Type-safe strings in Java

Often in our code we want to base program logic on the value of particular strings, but strings get misspelled, and appear in many places in the code, and after a while we forget where they all are and why they are what they are, and we have ever more strings, and it's a mess to keep them all disentangled and spelled right, and bugs slip in.

Strings are dangerous. Consider an innocent-seeming 'switch' that uses Java's slick new switch-on-a-string capability. Let's make a decision based on user input. For example, take the five basic tastes:

{sweet, sour, salty, bitter, savory}

Let's branch our program path based on which taste the operator chooses. 

We might go for simply reading the user choice into a 'String' variable called 'taste':

switch (taste) {

case "sweet":
  emit("Yum!");
  break;

case "sour":
  emit("Ooh!");
  break;

case "salty":
  emit("Woh!");
  break;

case "bitter":
  emit("Eww!");
  break;

case "savory":
  emit("Tch!");
  break;

}

Problems arise when many places in the code need these values. We might have to print out a `taste` as a report header one place, count all the occurrences of one in another, compare a value in an object to a given `taste`, or a host of other things. Hold the phone, someone just discovered a new taste sensation, call it "caliente". We need to add that to the model, meanwhile dozens maybe hundreds of modules are using these constants. How do we detect a misspelling? You could have a `case "biter":` somewhere and you'd never detect it because it simply is never executed.

We need a type-safe `String`!

So use an `enum`. An enum can encapsulate required strings in an immutable, type-safe way that guarantees no misspellings, and has full compiler support.

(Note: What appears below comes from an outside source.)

Calculated properties

Within r²SCAN+D3(BJ), a vanadium substitutional on Hf (next to 4 S and 2 Se) in Hf3ZrS5Se3 (space group Cm) (1 in every 6 substituted) is found to have a net spin magnetization integrated over the cell of 1 μ_B and a maximum spin magnetic moment on a single atom of 1.268 μ_B. A neutral missing Ga atom (VGa) in GaAlO3 (space group R32) (40-site supercell) was studied in BLYP, where its net spin magnetization integrated over the cell equals 3 μ_B and its maximum spin magnetic moment on a single atom equals 0.468 μ_B. An Y substitutional on Ba (YBa) in BaSrF4 (space group R-3m) (1 in every 4 substituted) was studied in optB88-vdW (remark: doubtful), where its net spin magnetization integrated over the cell equals 0.111 μ_B and its maximum spin magnetic moment on a single atom equals 0.010 μ_B. An As substitutional on S (AsS) (3-fold site) in a sheet of Bi4S3Te3 (1 in every 6 substituted) was studied in DFT-LDA (remark: doubtful: the moment doesn't fit the electron count, so bands are partly filled on this k-mesh), where its net spin magnetization integrated over the cell equals 0.781 μ_B and its maximum spin magnetic moment on a single atom equals 0.099 μ_B. Within r2SCAN meta-GGA, a Zn substitutional on In (ZnIn) (4-fold site) in In2GaAlO6 (space group Cm) (1 in every 6 substituted) is found to have a net spin magnetization integrated over the cell of 1 μ_B and a maximum spin magnetic moment on a single atom of 0.138 μ_B. Within GGA-PBE, a Cu substitutional on Be (CuBe) in BeZnO2 (space group P3m1) (1 in every 9 substituted) is found to have a net spin magnetization integrated over the cell of 1 μ_B and a maximum spin magnetic moment on a single atom of 0.550 μ_B. Within r2SCAN meta-GGA, a neutral Na-on-W antisite (NaW) in Na2WO4 (space group Fd-3m) (56-site supercell) is found to have a net spin magnetization integrated over the cell of 5 μ_B and a maximum spin magnetic moment on a single atom of 1.065 μ_B. Within PBEsol+D3, a neutral Ga vacancy (next to 1 Ga and 3 Se) in InGa3Se3S (space group P3m1) (32-atom cell) (remark: doubtful) is found to have a net spin magnetization integrated over the cell of 0.319 μ_B and a maximum spin magnetic moment on a single atom of 0.041 μ_B. Within GGA-PBEsol, a neutral C vacancy (next to 4 C) in SiC3 (space group R3m) (under -0.75% of biaxial strain in the (0001) plane ({111} on the underlying cubic axes), 28-atom cell) is found to have a net spin magnetization integrated over the cell of 2 μ_B and a maximum spin magnetic moment on a single atom of 0.176 μ_B. A Sb substitutional on Bi (SbBi) in MnBi (space group P63/mmc) (dopant: Sb, 25%) was studied in r2SCAN meta-GGA, where its net spin magnetization integrated over the cell equals 15.53 μ_B and its maximum spin magnetic moment on a single atom equals 4.015 μ_B. A neutral Zn vacancy (site 2 of 3) in 6H-ZnS (space group P63mc) (36-atom cell) was studied in DFT-LDA (remark: doubtful), where its net spin magnetization integrated over the cell equals 0.111 μ_B and its maximum spin magnetic moment on a single atom equals 0.016 μ_B. Within GGA-PBE, a neutral interstitial H atom (H_i) in Mn5O8 (space group C2/m) (26-site supercell) (remark: doubtful: the moment doesn't fit the electron count, so bands are partly filled on this k-mesh) is found to have a net spin magnetization integrated over the cell of 1.149 μ_B and a maximum spin magnetic moment on a single atom of 3.618 μ_B. Within GGA-PBEsol, a Ba substitutional on K (BaK) in perovskite KTaO3 (dopant: Ba, 25%) (remark: doubtful) is found to have a net spin magnetization integrated over the cell of 0.250 μ_B and a maximum spin magnetic moment on a single atom of 0.025 μ_B. A neutral missing Rb atom (VRb) in antifluorite Rb2Te (24-site supercell) was studied in PBE+D3(BJ), where its net spin magnetization integrated over the cell equals 0.999 μ_B and its maximum spin magnetic moment on a single atom equals 0.089 μ_B. A neutral missing N atom (VN) (site 1 of 2) in β-Si3N4 (28-site supercell) was studied in DFT-LDA, where its net spin magnetization integrated over the cell equals 1 μ_B and its maximum spin magnetic moment on a single atom equals 0.106 μ_B. A neutral Te-on-Bi antisite (TeBi) (site 2 of 3) in a sheet of Bi3SbSe2Te4 (20-site supercell) was studied in GGA-PBE (remark: doubtful: the moment doesn't fit the electron count, so bands are partly filled on this k-mesh), where its net spin magnetization integrated over the cell equals 0.556 μ_B and its maximum spin magnetic moment on a single atom equals 0.088 μ_B. Within GGA-PBE, a neutral missing Au atom (VAu) (site 2 of 2) in Au2SnS3 (space group Cc) (36-site supercell) is found to have a net spin magnetization integrated over the cell of 1 μ_B and a maximum spin magnetic moment on a single atom of 0.201 μ_B. Within GGA-PBEsol, a neutral Li-on-Ta antisite in Li2TaNbO6 (space group R3) (40-atom cell) is found to have a net spin magnetization integrated over the cell of 4 μ_B and a maximum spin magnetic moment on a single atom of 0.777 μ_B. A Ga substitutional on Ge (GaGe) (site 2 of 2) in Zr3Ge3N8 (space group C2) (1 in every 6 substituted) was studied in r2SCAN meta-GGA, where its net spin magnetization integrated over the cell equals 1 μ_B and its maximum spin magnetic moment on a single atom equals 0.197 μ_B. An In substitutional on Zn (InZn) in KZnP (space group P63/mmc) ((0001)-oriented, in-plane biaxial strain of -1%, 1 of 8 sites doped) was studied in PBE0 (remark: doubtful), where its net spin magnetization integrated over the cell equals 0.000 μ_B and its maximum spin magnetic moment on a single atom equals 0.000 μ_B. A Mg substitutional on Sc (Mg_Sc) in ScVBr6 (space group P-31m) (1 in every 6 substituted) was studied in DFT-LDA, where its net spin magnetization integrated over the cell equals 11 μ_B and its maximum spin magnetic moment on a single atom equals 1.729 μ_B. Within r2SCAN meta-GGA, a Ti substitutional on Ta (TiTa) (site 2 of 2) in NaLiTa2O6 (space group R3) (1 in every 8 substituted) (remark: doubtful) is found to have a net spin magnetization integrated over the cell of 1 μ_B. Within GGA-PBEsol, O substituting for F in CrF2 (space group P21/c) (under -1.2% of biaxial strain in the (100) plane, 4.17% O) is found to have a net spin magnetization integrated over the cell of 47 μ_B and a maximum spin magnetic moment on a single atom of 3.028 μ_B. Within DFT-LDA, As substituting for Si (next to 4 Si) in GeSi2 (space group P3m1) (1 in 16) (remark: doubtful: the moment doesn't fit the electron count, so bands are partly filled on this k-mesh) is found to have a net spin magnetization integrated over the cell of 0.526 μ_B and a maximum spin magnetic moment on a single atom of 0.024 μ_B.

First, define your enum constants to have "friendly" representations:

public enum Taste {

 SWEET("Sweet"),
 SOUR("Sour"),
 SALTY("Salty"),
 BITTER("Bitter"),
 SAVORY("Savory"),
 ;

 private final String representation;

 Taste(String rep) { this.representation = rep; }

 @Override public String toString() { return representation; }

 public static Taste fromString(String rep) {
   if (rep == null || rep.isEmpty()) {
     return null;
   }
   for ( Taste taste : values() ) {
     if (rep.equals(taste.toString())) {
       return taste;
     }
   }
   return null;
 }
}

Now you can safely switch on the enum `Taste`, and the compiler will not let you spell a `Taste` value `BITER`. You have one singular location to change the string representation, say if the original author defined `BITTER("biter")`. Code analysis tools will detect `switch` statements that leave out a value.

You can use the enum almost like a string because `toString()` is automatically invoked in `String` concatenation:

System.out.println("The taste is " + taste);

All the benefits of a `String`, plus type safety, plus extra compiler support. You can use enums as type-safe strings.